Lord Wakeham was a director of NM Rothschild & Sons when it was the official financial adviser to the fallen energy giant in 1998, when the utility was purchased. At the same time, the multimillionaire former Tory cabinet minister was a non-executive director of Enron. He later joined the board of Wessex Water as a non-executive director.
Lord Wakeham was in Washington yesterday to meet Enron's lawyers after standing down as the chairman of the Press Complaints Commission this week. He will be questioned as part of the inquiries set up by Congress into the Enron affair.
His link to Rothschilds – which declined to comment yesterday – stretches back to his time as the Energy Secretary, when he awarded the bank a contract to advise the Government on the privatisation of British Coal. He became a director of the bank in 1995.
Lord Wakeham is also the president of a recruitment consultant, the Michael Page Group, whose clients include Andersen, the accountancy firm that compiled Enron's books and has been accused of shredding thousands of sensitive documents.
There is no suggestion that Lord Wakeham used his links with either Enron or Rothschild to influence or comment on the purchase of Wessex Water.
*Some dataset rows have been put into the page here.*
Simulation summary

θ-Al2O3 (C2/m), Mg on Al's site, in its lowest form at each charge by HSEsol (remark: not checked against measurements) → Ω_rel for q = -1 with EF at the valence-band maximum 5.1 Å³, relaxation volume in charge state -1 with the Fermi level at the conduction band minimum -2.1 Å³, dΔE_f/dε for (001) in-plane biaxial strain (positive in tension), q = -1, εF = 0 at the VBM -108 meV/%, slope of defect formation energy vs. tensile strain, uniaxial stress along [100], charge -1, Fermi level at the valence band edge -18 meV/%
ordered Hf0.5Zr0.5O2 (Pc, no. 7), F atom occupying an O lattice site adjacent to an O vacancy defect, ordered alloy, lowest-energy configuration for each charge state by DD-r²SCAN (remark: not checked against measurements) → Ω_rel for q = -3 with EF at the valence-band maximum 7.6 Å³, relaxation volume in charge state -3 with the Fermi level at the conduction band minimum 1.1 Å³, dΔE_f/dε for (001) in-plane biaxial strain (positive in tension), q = -3, εF = 0 at the VBM -22 meV/%, slope of defect formation energy vs. tensile strain, uniaxial stress along [100], charge -3, Fermi level at the valence band edge 113 meV/%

DFT results

| crystal | system | theory | remark | result |
|---|---|---|---|---|
| Si at the Σ5 (310)[001] symmetric tilt grain boundary in fcc Ir | 1.07 at/nm² of solute | DFT (PBEsol) | the same calculation in r2SCAN missed its lab check | lowest segregation energy E_seg,min with respect to the most stable solute site in bulk Ir (negative if bound) -0.86 eV |
| Co substituting for Si at the coincidence interface of B20 CoSi(001) with bcc Ta(110) | most stable site, one antisite atom per 1.15 nm², matched at 6:15 surface cells, rotated by 1°, Ta strained by 2.7% and -3.2% | r2SCAN meta-GGA | an idealized interface, with no sites tried inside the Ta; a lower structure may exist; the host has moments that may be an artifact; the interface was relaxed in a higher electronic state | minimum Co-Ta separation at the Co antisite 2.38 Å; shortest Co-Co bond length at the antisite atom 2.38 Å; minimum Co-Si separation at the Co antisite 2.42 Å; AIM charge of the Co antisite -0.32 e; Co-antisite magnetic moment (Hirshfeld) 1.37 μ_B; Voronoi polyhedron volume, Co antisite 12.1 Å3 |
SnBi [Cmce], (001) face, 6.5 Å film; GGA-PBEsol (remark: doubtful); DOS within ~0.2 eV of E_F 0.384 states/eV per atom
ZnSiN2 [P3m1], (11-20) face, 4.6 Å film; PW91 (remark: doubtful: it includes the strain energy of another functional's geometry); γ_surf 1.38 J m-2
Ti4CN3 [Pm-3m]; PET-OMAD-S (machine-learned potential); bulk modulus B 280 GPa
TiAl4 [C2/m], (100) face, 10.8 Å film; GGA-PBE; DOS within ~0.2 eV of E_F 0.550 states/eV per atom
WMo3Te6S2 [Pm]; rev-vdW-DF2; average distance d_avg from Te to the 3 nearest atoms 2.730 Å; average distance d_avg from S to the 3 nearest atoms 2.431 Å
Zr3Ti [Imm2]; WC; DOS within ~0.4 eV of E_F 1.257 states/eV per atom
YSc2N3 [C2/c]; PET-MAD-S 1.6 (machine-learned potential); formation energy from the elements -2.09 eV atom⁻¹
KHgAs [P6_3/mmc], neutral potassium vacancy (VK), 24-atom cell, from the pure elements; r²SCAN; formation energy 2.48 eV
NiSi2 [Fm-3m], (110) surface, 5.8 Å film; GGA-PBE; γ_surf 1.26 J m-2
MoP4 [C2/c]; GGA-PBEsol; formation energy from the elements -0.41 eV atom⁻¹
CaMnSi [P4/nmm], (100) face, 9.8 Å film; DFT-LDA; DOS within ~0.2 eV of E_F 0.829 states/eV per atom; degree of spin polarisation around E_F -18.91 %; largest local spin magnetic moment μ_spin 2.880 μB
Li2Sr2CTe [Pmn2_1], (100) face, 8.2 Å film; HSE06@PBE; electron affinity 2.13 eV
NiCuAl [P3m1], (11-20) face, 6.7 Å film; GGA-PBE; average nearest-neighbor distance ⟨d_NN⟩ 2.421 Å; slab thickness between the outermost nuclei 5.763 Å; shortest interatomic distance 2.333 Å
HfSSe [Cm]; r2SCAN+D3(BJ); lattice parameter a 13.73 Å; lattice parameter b 3.684 Å; unit-cell parameter c 8.811 Å; ρ_calc 6.735 g/cm³; average nearest-neighbor distance ⟨d_NN⟩ 2.571 Å; conventional-cell β 106.0 degrees
B4As2BiSb [P-42m]; GGA-PBE; cell volume per atom 16.6 A^3/atom
NaBaP [P-62m], (10-10) face, 13.6 Å film; GGA-PBE; electron affinity 1.78 eV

But MPs said last night that it was extraordinary that Lord Wakeham had held directorships with both the company bidding for Wessex Water and its adviser, and then Wessex Water itself.
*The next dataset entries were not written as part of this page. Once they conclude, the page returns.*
{"compound": "a-SiO₂ functionalized with OH at 4.1 groups/nm²", "system": "C atom (in a molecule with no bond to the surface; bonded to 2 H, O and C; C-O 1.44 Å, C-C 1.51 Å) of intact adsorbed (3-aminopropyl)triethoxysilane, adsorbate coverage of 0.69 per nm²", "method": "PBEsol ΔSCF on r2SCAN+rVV10 geometries", "remark": "its lab check passed, but had no case like this; one small patch, and a learned potential made the glass; the surface is metastable, as it has a lower form", "core-level C 1s binding energy (from the vacuum level of the adsorbate-free surface, calibrated to one measured line) [eV]": 291.82}
{"compound": "H-terminated Si(100)-(2×1) (one H per dimer atom)", "system": "C atom (in C2H6Ga; bonded to 3 H and Ga; one of 2 alike) of the adsorbed product of the step Si-H* + GaMe3 → Si-GaMe2* + CH4, adsorbate coverage of 0.85 per nm²", "method": "r2SCAN ΔSCF on r2SCAN+rVV10 geometries", "remark": "its lab check passed, but had no case like this; the product may have lower forms", "core-level C 1s binding energy (from the vacuum level of the adsorbate-free surface, calibrated to one measured line) [eV]": 288.57}
{"compound": "fluorinated (1̄11) surface of monoclinic HfO₂ with 18.3 F atoms per nm²", "system": "C atom (bonded to 3 H and C) of intact adsorbed acetic acid, adsorbate coverage of 0.76 per nm²", "method": "HSE06 ΔSCF on r2SCAN+rVV10 geometries", "remark": "its lab check passed, but had no case like this; the surface is metastable, as it has a lower form; a bond of the surface opens", "core-level C 1s binding energy (from the vacuum level of the adsorbate-free surface, calibrated to one measured line) [eV]": 291.98}
{"compound": "bare Ru(0001) slab", "system": "C atom (bonded to H, 2 C and Hf, and to Ru of the surface; one of 5 alike) of intact adsorbed HfCp2Me2, adsorbate coverage of 0.99 per nm²", "method": "RPBE ΔSCF on r2SCAN+rVV10 geometries", "remark": "its lab check passed, but had no case like this; at best metastable, as a reacted form is lower", "core-level C 1s binding energy (from the Fermi level, calibrated to one measured line) [eV]": 284.76}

Simulation summary

Formula	Space group	Case	Theory	Remark	Result	experiment
Hf2Sn	Cmmm	+1% biaxial strain in the (100) plane	LDA	-	atomic volume 20.5 Å³ per atom	-
ordered Hg0.4Zn0.6Se0.4Te0.6	R3m	-	PET-MAD-S 1.6 (machine-learned potential)	-	ΔEf -0.48 eV/atom	-
TiRhCu2	P4/mmm	-	r²SCAN	-	a 3.614 Å; cell parameter along the c axis 3.997 Å; crystallographic density Dx 8.839 g/cm^3; average nearest-neighbour interatomic distance 2.555 Å	-
AlBAs2	P-4m2	-2% biaxial strain in the (100) plane	GGA-PBEsol	-	wavenumber of the lowest-lying optical phonon at the Brillouin zone centre (negative if imaginary) 63.57 cm-1; average lattice thermal conductivity at 300 K 32.53 W m⁻¹ K⁻¹; lattice thermal conductivity perpendicular to the c axis at 300 K 40.53 W m⁻¹ K⁻¹; c-axis phonon thermal conductivity κph at T = 300 K 16.54 W m⁻¹ K⁻¹; mean κ_lat of the monoisotopic crystal at T = 300 K 33.21 W m⁻¹ K⁻¹	-
Cs2SrOsO6	Fm-3m	-	HSE	-	theoretical smallest direct gap 2.309 eV	-
Ga8P4As3Sb	P3m1	on the lattice of In8P4As3Sb	r²SCAN	-	wavenumber of the lowest-lying optical phonon at the Brillouin zone centre (negative if imaginary) 30.48 cm-1	-
LaMn2AlGaC	P4mm	-	SevenNet-0 (machine-learned potential)	-	elastic modulus C44 57.56 GPa; Voigt-Reuss-Hill Poisson ratio ν_VRH 0.327; polycrystalline longitudinal elastic wave velocity vl 5.382 km s⁻¹; polycrystalline transverse sound velocity 2.728 km s⁻¹; θD from elastic constants 368.1 K	-
HfTiTaPd	P4mm	-	SevenNet-0 (machine-learned potential)	doubtful: it relaxed to a cell whose proportions differ from the given one's by over 8%	ΔEf -0.36 eV/atom	-
MoSSe	P2_1/m	-	r2SCAN+rVV10	without LO-TO splitting	highest phonon wavenumber at q = 0 (without LO–TO splitting) 453 cm-1	MoSSe (Janus 2H-type monolayer, P3m1): highest zone-centre phonon 441 cm⁻¹ (monolayer, 298 K, Raman)
Zn3TeO2	Cmc2_1	-	GGA-PBEsol	-	directionally averaged hole effective mass (harmonic mean) 0.694 m_0; Hill shear modulus 30.49 GPa; VRH Young's modulus 83.04 GPa; highest Gamma-point phonon wavenumber of the calculated cell 470.2 cm-1; mixing enthalpy with respect to P63mc ZnO and P63mc ZnTe 123.1 meV atom⁻¹; Voigt-Reuss-Hill Poisson ratio ν_VRH 0.362	-
BaZnAg3	I4mm	-	PET-OMat-S (machine-learned potential)	without LO-TO splitting	highest phonon wavenumber at q = 0 (without LO–TO splitting) 150 cm-1	-
CuAl	P2/m	-	GGA-PBEsol	doubtful: the cells may differ in a second way, such as a distortion that only some of them made, so their differences needn't come from the stated change	highest Gamma-point phonon wavenumber of the calculated cell 348.1 cm-1	-
CaLaIr	P3m1	-	GGA-PBEsol	-	wavenumber of the lowest-lying optical phonon at the Brillouin zone centre (negative if imaginary) 92.64 cm-1	-
Hf2Ru	P-3m1	-	PET-MAD-S 1.6 (machine-learned potential)	-	wavenumber of the lowest-lying optical phonon at the Brillouin zone centre (negative if imaginary) 92.81 cm-1	-
ordered Mg0.75Cd0.25S0.25Se0.25Te0.5	Cm	-	GGA-PBEsol	-	θD from elastic constants 204.0 K	-
ordered Ba0.5Sr0.5AuP	P-3m1	-	GGA-PBEsol	-	B0 69 GPa	-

"People will be stunned by the way that a former minister can go so quickly into so many posts representing not just the purchaser but the adviser and later the purchased," said Matthew Taylor, the Liberal Democrats' Treasury spokesman.
"Meanwhile, this ex-minister was still in Parliament with very top contacts. The more people find out about the cosy relationship between business and politics, the less confidence voters will have in the electoral system."